Mixed phase 2D Mo_0.5W_0.5S₂alloy as a multi-functional electrocatalyst for a high-performance cathode in Li-S batteries

Lithium-sulfur batteries present unique polysulfide chemistry and exhibit a high theoretical energy density of 2600 W h kg-1. However, soluble lithium polysulfides (LiPSs) tend to shuttle during battery cycling and corrode the Li anode; this leads to an eventual performance fading in the Li-S battery. This shuttle effect can be reduced by accelerating the conversion of dissolved polysulfides to insoluble LiPSs and back to sulfur. Herein, a novel 2D Mo0.5W0.5S2 alloy with a 2H (semiconducting)-1T (metallic) mixed-phase is synthesized on carbon nanotubes (CNTs) by a two-step process of co-sputtering and sulfurization.
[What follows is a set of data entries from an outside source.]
Calculated properties

Task: estimate the r2SCAN-L result for Si2CGe in Pmc2_1 (biaxial ε∥ = -1%, (100) plane).
Answer: volume 14.8 A^3/atom

Q: What does GGA-PBEsol give for Pd3Au in Cmmm?
A: The shear sound speed (polycrystalline) is 1.859 km s⁻¹ and the Debye temperature derived from elastic moduli is 252.6 K.

Task: estimate the vdW-DF2 result for V2MoO6 in P-31m.
Answer: magnetization M 0.44 μ_B/atom

Task: estimate the MACE-MPA-0+D3(BJ) (machine-learned potential) result for ZnCd3S3Se in Amm2.
Answer: bulk modulus K 57 GPa

Q: What does MACE-MPA-0 (machine-learned potential) give for Cu5Co in C2/m?
A: The lowest optical phonon frequency at Γ (imaginary shown as negative) is 110.9 cm⁻¹.

Task: estimate the rev-vdW-DF2 result for Ag3PdSc4 in P4/mmm.
Answer: computed band gap 0.00 eV

Task: estimate the GGA-PBEsol result for Ni2CaSb2 in I4/mmm.
Answer: enthalpy of formation -0.51 eV atom⁻¹

Task: estimate the r2SCAN+SOC result for AlGa3PSb3 in Pmm2.
Answer: computed band gap 0.25 eV

Task: estimate the B1WC result for ScSeCl in Pmmn.
Answer: computed band gap 2.39 eV

Q: What does r²SCAN give for Al2MoTi3 in Cmmm (biaxial ε∥ = +3%, (100) plane)?
A: The unit-cell parameter a is 4.443 Å, the lattice parameter b is 13.98 Å, the lattice constant c is 6.426 Å, the ρ_calc is 4.882 g/cc, the mean nearest-neighbour distance is 2.725 Å and the shortest Mo–neighbor distance in the first coordination shell is 2.689 Å.

Task: estimate the r²SCAN result for GaAl2InAs2P2 in Cm.
Answer: volume 22.9 A^3/atom

Q: What does r²SCAN give for SbNiF6 in R-3?
A: The electronic density of states near the Fermi level (within about 0.2 eV) is 0.198 states/eV per atom, the DOS spin polarization near EF is -74.94 % and the largest single-site spin moment (m_max) is 1.645 Bohr magnetons.

Q: What does B1WC give for NiSeO3 in Pnma (remark: not the ground state)?
A: The magnetization M is 0.40 μ_B/atom.

Task: estimate the GGA-PBEsol result for SrCsP in P4/nmm.
Answer: hole eff. mass (directional harmonic avg.) 0.958 m₀, Hill-averaged shear modulus GH 8.85 GPa, Young's modulus (Voigt–Reuss–Hill average) 23.21 GPa, elastic stiffness coefficient c11 39.51 GPa and elastic stiffness coefficient c12 6.38 GPa

Q: What does Stillinger-Weber (force field) give for Cd2Zn3S2Te3 in Cm?
A: The volume is 26.7 A^3/atom.

Q: What does GGA-PBEsol give for Al4Au3AgO8 in R-3m?
A: The hole eff. mass (directional harmonic avg.) is 0.379 m₀, the Hill-averaged shear modulus GH is 74.92 GPa, the Young's modulus (Voigt–Reuss–Hill average) is 198.0 GPa, the elastic stiffness coefficient c11 is 312.6 GPa and the elastic stiffness coefficient c12 is 96.04 GPa.

Task: estimate the GGA-PBEsol result for Cs3K3P2 in R-3m.
Answer: volume 46.8 A^3/atom

Q: What does Stillinger-Weber (force field) give for HgZn3S3Te in P3m1?
A: The bulk modulus K is 96 GPa.

Q: What does PET-OMat-S (machine-learned potential) give for CoFeSi in P3m1 (+2% biaxial strain parallel to (11-20), zero out-of-plane strain)?
A: The energy difference ΔE with respect to the unstrained lattice is 11.93 meV atom⁻¹ and the mean biaxial stress (tension positive) is 8.373 GPa.

Task: estimate the HSE result for Mn16SiGe in C2/m.
Answer: electronic density of states near the Fermi level (within about 0.4 eV) 0.582 states/eV per atom

Q: What does SevenNet-0 (machine-learned potential) give for RhSrBr6 in R-3m (remark: without LO-TO splitting)?
A: The highest Γ-point phonon frequency is 204 cm⁻¹.

Q: What does SCAN+rVV10 give for ZnCuScMg in P4_2/mmc (remark: doubtful: it includes the strain energy of another functional's geometry)?
A: The total energy with respect to the F-43m-ordered phase is 77.32 meV atom⁻¹.

Task: estimate the LDA result for a 2D slab of Pb2SSe (remark: doubtful).
Answer: conduction band minimum below the vacuum level 3.34 eV

Q: What does PBE0 give for bromoform (CHBr3) in P6_3?
A: The computed direct gap Eg,dir is 5.971 eV.

Q: What does GGA-PBEsol give for AlFe5 in C2/m (FM spin arrangement)?
A: The electronic density of states near the Fermi level (within about 0.2 eV) is 0.836 states/eV per atom, the DOS spin polarization near EF is 18.21 % and the largest single-site spin moment (m_max) is 2.119 Bohr magnetons.

Task: estimate the HSE result for Rh7V in P-6m2 (same cell size and shape as VCo7).
Answer: computed band gap 0.00 eV

Q: What does PBEsol+D3 give for H2TeNF5 in P2_1?
A: The electron effective mass m* is 1.00 m₀.

Task: estimate the SevenNet-0 (machine-learned potential) result for Pt2Co20FeMn in Amm2.
Answer: volume 11.4 A^3/atom

Task: estimate the r²SCAN result for AlGa7As2Sb6 in Pm (biaxial ε∥ = +0.8%, (001) plane).
Answer: unit-cell parameter a 8.604 Å, lattice parameter b 4.302 Å, lattice constant c 11.92 Å, ρ_calc 5.252 g/cc, mean nearest-neighbour distance 2.574 Å and shortest Sb–neighbor distance in the first coordination shell 2.614 Å

Measurements on unstrained PtCo (P4/mmm) find a magnetic anisotropy constant of 4.9 MJ/m³.
Task: estimate the LDA result for L10 PtCo (biaxial ε∥ = +1.5%, (001) plane) (remark: doubtful).
Answer: magnetocrystalline anisotropy per atom (positive favours an easy axis over an easy plane) 0.821 meV atom⁻¹ and magnetocrystalline anisotropy energy density (positive for an easy axis) 10.31 MJ/m³

Task: estimate the PBEsol+DMFT result for VZrHfSe6 in R3 (same cell size and shape as HfZrVS6).
Answer: maximum dynamically screened moment of a d shell in the paramagnetic state 1.193 Bohr magnetons, largest equal-time local magnetic moment of any d shell 2.069 Bohr magnetons and ratio of the quasiparticle effective mass to the band mass 1.958

Q: What does HSE give for Al5Pt4Ta in P4/mmm?
A: The electronic density of states near the Fermi level (within about 0.2 eV) is 0.308 states/eV per atom.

Simulation summary

* potassium barium silicide (K<sub>3</sub>BaSi<sub>8</sub>) in #191: r2SCAN, for the best-conducting or the mean polarisation energy of the lowest-lying plasmon mode for the most conducting or the mean polarization 2.01 eV
* calcium aluminum zirconium nitride (Ca<sub>2</sub>Al<sub>3</sub>Zr<sub>14</sub>N<sub>19</sub>) in #156: r2SCAN, for the best-conducting or the mean polarisation energy of the lowest-lying plasmon mode for the most conducting or the mean polarization 2.62 eV
* lithium platinum aluminum oxide (Li<sub>2</sub>PtAl<sub>3</sub>O<sub>6</sub>) in #166: r2SCAN, for the best-conducting or the mean polarisation (remark: above a zero of ε1 at 1.86 eV that is too damped to count) energy of the lowest-lying plasmon mode for the most conducting or the mean polarization 4.07 eV
* barium yttrium telluride (BaY<sub>3</sub>Te<sub>4</sub>) in #186: r2SCAN, for the best-conducting or the mean polarisation (remark: above a zero of ε1 at 1.99 eV that is too damped to count) energy of the lowest-lying plasmon mode for the most conducting or the mean polarization 14.13 eV
* yttrium tungsten carbide (YWC<sub>2</sub>) in #62: r2SCAN, for the best-conducting or the mean polarisation (remark: above a zero of ε1 at 1.23 eV that is too damped to count) energy of the lowest-lying plasmon mode for the most conducting or the mean polarization 18.72 eV
* LaSb<sub>2</sub>O in #31: r2SCAN, for the best-conducting or the mean polarisation (remark: above a zero of ε1 at 0.19 eV that is too damped to count) energy of the lowest-lying plasmon mode for the most conducting or the mean polarization 13.60 eV
* Cs3AuBr in Ama2: r2SCAN, for the best-conducting or the mean polarisation energy of the lowest-lying plasmon mode for the most conducting or the mean polarization 1.25 eV
* magnesium palladium silicide (Mg<sub>5</sub>PdSi) in #123: r2SCAN, for the best-conducting or the mean polarisation (remark: above a zero of ε1 at 1.57 eV that is too damped to count) energy of the lowest-lying plasmon mode for the most conducting or the mean polarization 13.28 eV
* yttrium zirconium nitride (Y<sub>2</sub>ZrN<sub>3</sub>) in #12: r2SCAN, for the best-conducting or the mean polarisation energy of the lowest-lying plasmon mode for the most conducting or the mean polarization 2.01 eV
* niobium nitride (Nb<sub>3</sub>N<sub>4</sub>) in #221: r2SCAN, for the best-conducting or the mean polarisation energy of the lowest-lying plasmon mode for the most conducting or the mean polarization 1.69 eV
* calcium yttrium sulfide (CaY<sub>2</sub>S<sub>3</sub>) in #164: r2SCAN, for the best-conducting or the mean polarisation energy of the lowest-lying plasmon mode for the most conducting or the mean polarization 2.56 eV
* scandium titanium nitride (ScTiN<sub>2</sub>) in #166: r2SCAN, for the best-conducting or the mean polarisation energy of the lowest-lying plasmon mode for the most conducting or the mean polarization 1.98 eV
* PbSb2 in P4/nmm: r2SCAN+rVV10, for the best-conducting or the mean polarisation energy of the lowest-lying plasmon mode for the most conducting or the mean polarization 5.17 eV
* Sr3NdGe4O12 in P4/mmm: r2SCAN+rVV10, for the best-conducting or the mean polarisation energy of the lowest-lying plasmon mode for the most conducting or the mean polarization 1.70 eV
* Sc17CO6N10 in C2/m: r2SCAN, for the best-conducting or the mean polarisation energy of the lowest-lying plasmon mode for the most conducting or the mean polarization 1.84 eV
* SnSbAs in #129: r2SCAN+rVV10, for the best-conducting or the mean polarisation (remark: above a zero of ε1 at 5.54 eV that is too damped to count) energy of the lowest-lying plasmon mode for the most conducting or the mean polarization 15.90 eV
* Na4Li8Sn3Bi in Pm-3m: r2SCAN, for the best-conducting or the mean polarisation energy of the lowest-lying plasmon mode for the most conducting or the mean polarization 1.77 eV
* InWN2 in P-6m2: r2SCAN, for the best-conducting or the mean polarisation energy of the lowest-lying plasmon mode for the most conducting or the mean polarization 1.88 eV
* K4NbO4 in P-421c, wavelength: 633, thickness: 10: r2SCAN, for the best-conducting or the mean polarisation energy of the lowest-lying plasmon mode for the most conducting or the mean polarization 1.37 eV, photon energy at which the interband ε<sub>2</sub> reaches 1 for the best-conducting or the mean polarization 5.77 eV
* SmAl2C2 in P6_3/mmc: r2SCAN, for the best-conducting or the mean polarisation energy of the lowest-lying plasmon mode for the most conducting or the mean polarization 0.45 eV
* indium oxide (In<sub>3</sub>O<sub>4</sub>) in #227: r2SCAN, for the best-conducting or the mean polarisation energy of the lowest-lying plasmon mode for the most conducting or the mean polarization 2.06 eV
* In3Se4 in P-3m1: r2SCAN+rVV10, for the best-conducting or the mean polarisation (remark: above a zero of ε1 at 1.06 eV that is too damped to count) energy of the lowest-lying plasmon mode for the most conducting or the mean polarization 14.35 eV
* cesium lithium yttrium telluride (CsLiYTe<sub>3</sub>) in #63: r2SCAN, for the best-conducting or the mean polarisation energy of the lowest-lying plasmon mode for the most conducting or the mean polarization 1.62 eV
* intermetallic Pd<sub>3</sub>CuIn<sub>4</sub> in #229: r2SCAN, for the best-conducting or the mean polarisation (remark: above a zero of ε1 at 3.98 eV that is too damped to count) energy of the lowest-lying plasmon mode for the most conducting or the mean polarization 11.70 eV
* La<sub>2</sub>MgNS<sub>2</sub> in #164: r2SCAN+rVV10, for the best-conducting or the mean polarisation (remark: above a zero of ε1 at 1.46 eV that is too damped to count) energy of the lowest-lying plasmon mode for the most conducting or the mean polarization 13.56 eV
* calcium indium antimonide (Ca<sub>2</sub>In<sub>13</sub>Sb) in #123: r2SCAN+rVV10, for the best-conducting or the mean polarisation energy of the lowest-lying plasmon mode for the most conducting or the mean polarization 11.73 eV
* Cu2SCl in I-42d: r2SCAN, for the best-conducting or the mean polarisation energy of the lowest-lying plasmon mode for the most conducting or the mean polarization 1.91 eV
* Ti<sub>3</sub>Si<sub>2</sub>N<sub>6</sub> in #164: r2SCAN, for the best-conducting or the mean polarisation (remark: above a zero of ε1 at 1.79 eV that is too damped to count) energy of the lowest-lying plasmon mode for the most conducting or the mean polarization 12.32 eV
* Ba2TiMoO6 in Fm-3m: r2SCAN, for the best-conducting or the mean polarisation energy of the lowest-lying plasmon mode for the most conducting or the mean polarization 0.80 eV
* tungsten oxide (W<sub>3</sub>O<sub>8</sub>) in #55: r2SCAN, for the best-conducting or the mean polarisation energy of the lowest-lying plasmon mode for the most conducting or the mean polarization 2.17 eV
* potassium strontium tantalum oxide (KSr<sub>3</sub>Ta<sub>4</sub>O<sub>12</sub>) in #204: r2SCAN, for the best-conducting or the mean polarisation energy of the lowest-lying plasmon mode for the most conducting or the mean polarization 2.20 eV
* C<sub>10</sub>H<sub>2</sub>F<sub>3</sub> in #38: r2SCAN, for the best-conducting or the mean polarisation energy of the lowest-lying plasmon mode for the most conducting or the mean polarization 2.20 eV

The cathode comprising 2D Mo0.5W0.5S2-CNTs exhibits the synergistic effect of accelerated electron transfer, a higher LiPS binding effect, and good catalytic performance, as confirmed by our electrochemical analysis. As a result, the Li-S battery cell assembled with the 2D Mo0.5W0.5S2/CNT/S cathode shows a high specific capacity of 1228 mA h g-1 at 0.1C and a much higher cycling stability as compared to the pristine cathodes. Our results confirm that the 2D Mo0.5W0.5S2 alloy catalyst deposited on the CNTs can effectively prevent polysulfide shuttling and offer a viable solution to overcome the technical challenges in the development of practical Li-S batteries.